Bhubaneswar: The Odisha Government has announced a hike in excise duty on Indian Made Foreign Liquor (IMFL) and Country Liquor (CL), a move that is set to push up retail liquor prices across the state from April 1, 2026.
The revised excise duty structure was notified on March 26 and will remain in force for a three-year period till March 31, 2029.
Under the new policy, the value-based product duty on IMFL — including whisky, gin, rum, brandy, and vodka — has been increased from 55 per cent to 65 per cent. In contrast, excise duty on beer and imported foreign liquor remains unchanged at existing rates.
A significant hike has also been introduced for country liquor supplied by manufacturers other than Aska Co-operative Sugar Industries Ltd, (ACSIL ) with duty increased from 40 per cent to 65 per cent. However, duty on liquor produced by ACSIL remains unchanged.
In a new public health-oriented measure, the state has imposed a 0.5 per cent Health Cess, termed ‘Nishamukti Upakar’, on excise duty. The proceeds from this cess will be utilised for establishing and operating de-addiction centres across Odisha.
The policy also places restrictions on the expansion of liquor retail and manufacturing infrastructure. No new country liquor shops or manufacturing units will be permitted in the state for the next three years. Additionally, opening of liquor shops in rural areas has been prohibited.

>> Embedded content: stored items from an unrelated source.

electronic complexation energy (reactant complex minus separated reactants): -28.5 kJ/mol
electronic energy of the first saddle point (Si–F bond formation) measured from the separated reactants: -29.4 kJ/mol
first-intermediate (adduct) electronic energy relative to the free reactants: -79.6 kJ/mol
TS2 electronic energy (2 × H transfer, vs. free reactants): -64.2 kJ/mol
electronic energy of the second reaction intermediate (adduct) measured from the reactants at infinite separation: -107.8 kJ/mol
electronic energy of transition state 3, where the silicon–oxygen bond forms, relative to infinitely separated reactants: -84.1 kJ/mol

aqueous Si–Ge cleavage reaction between OH⁻ and Si(OSiH3)3-GeH3 (a molecular model of SiGe with a native oxide overlayer), microsolvated by 3 extra waters, 1 mol/L etchant, associative route
functional: ωB97M-V/SMD//B3LYP-D4
remark: this method missed its lab check
electronic complexation energy (reactant complex minus separated reactants): -30.2 kJ/mol
electronic energy of the first saddle point (Si–O bond formation) measured from the separated reactants: -35.1 kJ/mol
first-intermediate (adduct) electronic energy relative to the free reactants: -88.3 kJ/mol
relative electronic energy of TS2 (Si-Ge scission, separated reactants as zero): -73.9 kJ/mol
ΔE_elec of INT2 (bond broken, new group on the center) vs. separated reactants: -115.3 kJ/mol
electronic energy ΔE of the third TS (transfer of H) measured from the isolated reactants: -87.9 kJ/mol

HF2⁻-mediated Al–N bond breaking with NH4⁺ participation in the AlN model compound Al(OH)2(H2O)-NHAl(OH)2(H2O) in water, reactants plus 3 explicit H2O, preformed etchant complex conc. 1 M, incoming group attaches to the metal first
functional: ωB97M-V/SMD//B3LYP-D4
remark: this method missed its lab check; includes the metal's uptake of water; the metal may hold too few waters; forms with a further bridge, which can be much lower, were left out
electronic complexation energy (reactant complex minus separated reactants): -90.3 kJ/mol
electronic energy of the first transition state (Al–F bond formation with hydrogen transfer) with respect to the isolated reactants: -63.9 kJ/mol
electronic energy ΔE of intermediate 1 (bond unbroken, new ligand other than H₂O on the metal centre) with respect to the free reactants: -130.4 kJ/mol
relative electronic energy of TS2 (Al–F bond forming, separated reactants = 0): -101.3 kJ/mol
Eel(INT2) − Eel(separated reactants) with the bond intact and a new non-H2O ligand on the metal: -161.5 kJ/mol
electronic energy change from the separated reactants to transition state 3 (Al-N bond dissociation): -109.0 kJ/mol

the aqueous oxidation of the Si-Si bond of Si(OSiH3)2(SiH3)-SiH3 (a cluster model of silicon under its native oxide) by H2O2, 3 further explicit waters, etchant at 1 mol/L, multistep oxidation
functional: ωB97M-V/SMD//B3LYP-D4
remark: this method missed its lab check
electronic complexation energy (reactant complex minus separated reactants): -28.8 kJ/mol
electronic energy of the first transition state (Si–O bond formation with hydrogen transfer) with respect to the isolated reactants: 6.1 kJ/mol
electronic energy of INT (adduct) relative to infinitely separated reactants: 4.3 kJ/mol
electronic energy of the second transition state relative to the separated reactants (Si-O forms, Si-Si breaks, O-O breaks and H transfer): 38.4 kJ/mol
relative electronic energy of the product complex (separated reactants set to zero): -585.4 kJ/mol

aqueous cleavage of the Si-O bond of Si(CH2SiH3)(OH)2-OSiH3 (a cluster model of a low-k film or a silane's monolayer) by OH⁻, microsolvated by 3 extra waters, 1 mol/L etchant, associative route
functional: ωB97M-V/SMD//B3LYP-D4
remark: this method missed its lab check
electronic complexation energy (reactant complex minus separated reactants): -85.5 kJ/mol
electronic energy of the first saddle point (Si–O bond formation) measured from the separated reactants: -33.2 kJ/mol
electronic energy of INT (adduct) relative to infinitely separated reactants: -65.2 kJ/mol
relative electronic energy of TS2 (Si-O scission, separated reactants as zero): -48.7 kJ/mol
relative electronic energy of the product complex (separated reactants set to zero): -87.0 kJ/mol

OH⁻-induced splitting of the Si–N bond of the water-solvated silicon nitride cluster SiF3-NHSiH3, microsolvated by 3 extra waters, 1 mol/L etchant, associative route
functional: ωB97M-V/SMD//B3LYP-D4
remark: this method missed its lab check
electronic complexation energy (reactant complex minus separated reactants): -59.8 kJ/mol
electronic energy of the first transition state (Si–O bond formation with hydrogen transfer) with respect to the isolated reactants: -30.3 kJ/mol
first-intermediate (adduct) electronic energy relative to the free reactants: -158.5 kJ/mol
relative electronic energy of TS2 (H transfer, separated reactants as zero): -79.5 kJ/mol
electronic energy of the second reaction intermediate (adduct) measured from the reactants at infinite separation: -94.5 kJ/mol
electronic energy ΔE of the third TS (transfer of H) measured from the isolated reactants: -91.5 kJ/mol

the aqueous cleavage of the Ge-O bond of Ge(OH)3-OGe(OH)3 (a cluster model of GeO2) by water (helped by NH3), 3 further explicit waters, etchant at 1 mol/L, associative path
functional: ωB97M-V/SMD//B3LYP-D4
remark: this method missed its lab check
electronic complexation energy (reactant complex minus separated reactants): -78.4 kJ/mol
electronic energy of the first transition state (Ge–O bond formation with hydrogen transfer) with respect to the isolated reactants: -61.1 kJ/mol
electronic energy of INT (adduct) relative to infinitely separated reactants: -92.1 kJ/mol
relative electronic energy of TS2 (Ge-O scission, separated reactants as zero): -55.5 kJ/mol
relative electronic energy of the product complex (separated reactants set to zero): -65.0 kJ/mol

aqueous-phase Si-O bond-breaking reaction between the H2PO4⁻ anion and Si(OH)3-OH, microsolvated by 3 extra waters, 1 mol/L etchant, associative route
functional: ωB97M-V/SMD//B3LYP-D4
remark: this method missed its lab check
electronic complexation energy (reactant complex minus separated reactants): -55.4 kJ/mol
electronic energy of the first transition state (Si–O bond formation with hydrogen transfer) with respect to the isolated reactants: 4.4 kJ/mol
electronic energy of INT (adduct) relative to infinitely separated reactants: -20.8 kJ/mol
relative electronic energy of TS2 (Si-O scission, separated reactants as zero): -14.2 kJ/mol
relative electronic energy of the product complex (separated reactants set to zero): -62.4 kJ/mol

However, exemptions have been granted to three-star and above hotels and clubs located in industrial zones. The government has also barred the establishment of liquor outlets near sensitive religious locations, including the vicinity of the Shri Jagannath Temple and Puri’s Grand Road (Bada Danda). Home delivery of liquor will also not be allowed in such areas.

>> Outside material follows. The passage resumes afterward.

Calculated properties

La3Pt6Cu2Au (C2/m) by hybrid DFT (HSE06) → E_f -0.76 eV/atom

{"compound": "TlAlSe2", "space_group": "I4/mcm", "method": "DFT-r2SCAN", "ΔH_f [eV atom⁻¹]": -0.89}
{"compound": "La2MgTiO6", "space_group": "Pmma", "method": "DFT-r2SCAN", "V/N [Å^3/atom]": 12.2, "expt.": "La2MgTiO6 (P21/c): volume = 12.10 Å³/atom (diffraction)"}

Among other changes, application fees for excise licences have been increased by 10 per cent, while annual licence fees will see a hike ranging between 10 and 20 per cent.
In a structural reform, the government has replaced the existing Minimum Guaranteed Quantity (MGQ) system with a Minimum Guaranteed Excise Duty Revenue (MGER) model. The shift is aimed at ensuring steady revenue generation while reducing pressure on traders to boost liquor sales through heavy discounting.

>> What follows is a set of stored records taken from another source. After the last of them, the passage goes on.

First-principles data

Calculations on a Lu atom occupying a Sn lattice site (LuSn) in S2Sn in Fd-3m, cubic with r2SCAN, against HSE06's band edges yield a defect's donor level, below the conduction-band bottom of 1.32 eV, a defect's acceptor level, above the valence-band top of 0.75 eV and a defect's deepest level, from the nearer band edge of 0.75 eV.
With r2SCAN meta-GGA, we obtain for Ni5Si in Cmmm, orthorhombic a density of 8.51 g/cm³, an energy above competing phases of 28 meV/atom, a cohesive energy of 4.92 eV/atom and a states at Fermi level of 0.82 per eV per atom.
Calculations on GeNi9Sr2 in Cmmm, orthorhombic with r2SCAN meta-GGA yield a bulk modulus of 126 GPa.
Calculations on BGaTa2 in P63/mmc, hexagonal with r2SCAN meta-GGA yield a magnetic moment of 0.00 μB per atom.
With r2SCAN meta-GGA, we obtain for Sc6S5 in C2/m a shear modulus of 52 GPa and a Young's modulus of 133 GPa.
Calculations on the (100) surface of Ti3TlN in Pm-3m with PET-MAD, on structures that it relaxed and DFT didn't (remark: on the Ti2N side of (100), O next to Ti, H to N and Ti) yield a barrier to splitting adsorbed H2O by a learned potential, which relaxed the structures of 0.34 eV and a transition-state energy for splitting H2O by a learned potential, which relaxed the structures of -0.413 eV.
Calculations on GeNa2O6Te in R3, rhombohedral with HSE06 hybrid DFT yield a formation energy of -1.55 eV per atom.
With r2SCAN meta-GGA, we obtain for Cu3Pt2Tb(11-21) in P6/mmm, hexagonal a surface energy of 1.61 J/m².
Experiment gives LiGaO2 (orthorhombic, Pna21) a band gap of 5.6 eV. With HSE06 hybrid DFT, we obtain for α-LiGaO2 in R-3m a calculated least direct gap of 6.12 eV.
With the study of adsorption in BEEF-vdW (on RPBE's structures), we obtain for BBeTa(10-11) in P-6m2, hexagonal a spread of the adsorption energy of O over BEEF-vdW's ensemble of 0.31 eV.
With r2SCAN+U, we obtain for a neutral vanadium vacancy (Vac_V) in O6SrV2 in Pnma, orthorhombic (V-rich conditions) a formation energy of 10.01 eV.
Calculations on NiAsO3 in P1 with HSE06 hybrid DFT yield a volume of 12.1 Å³ per atom.
Calculations on Fe31Ge in Fm-3m with r2SCAN meta-GGA yield a shear modulus of 63 GPa and a Young's modulus of 170 GPa.
Calculations on RhZr32Te31 in Cm (no spin) with r2SCAN meta-GGA yield a formation energy of -0.98 eV per atom.
Calculations on TaMo8 in I4/mmm with r2SCAN meta-GGA yield a volume of 15.9 Å³ per atom.
With HSE06, as a correction to r2SCAN+rVV10, we obtain for BiFO6Ta2(110) in Imma, orthorhombic (remark: the crystal distorts in a learned potential) an ionisation energy by HSE06 of 8.09 eV and an electron affinity by HSE06 of 4.29 eV.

To strengthen regulation and transparency, a ‘Track and Trace’ system will be introduced to monitor the movement of Extra Neutral Alcohol (ENA) and track liquor bottles from production to retail points. All manufacturing units and retail outlets will be brought under CCTV surveillance, with live feeds accessible to the Excise Commissioner’s office and district authorities.
Further, out-still (OS) units have been directed to modernise operations, improve packaging standards, and install enhanced quality control mechanisms.
The government maintains that the revised policy aims to balance revenue generation with public health concerns, while tightening regulatory oversight of the liquor trade in the state.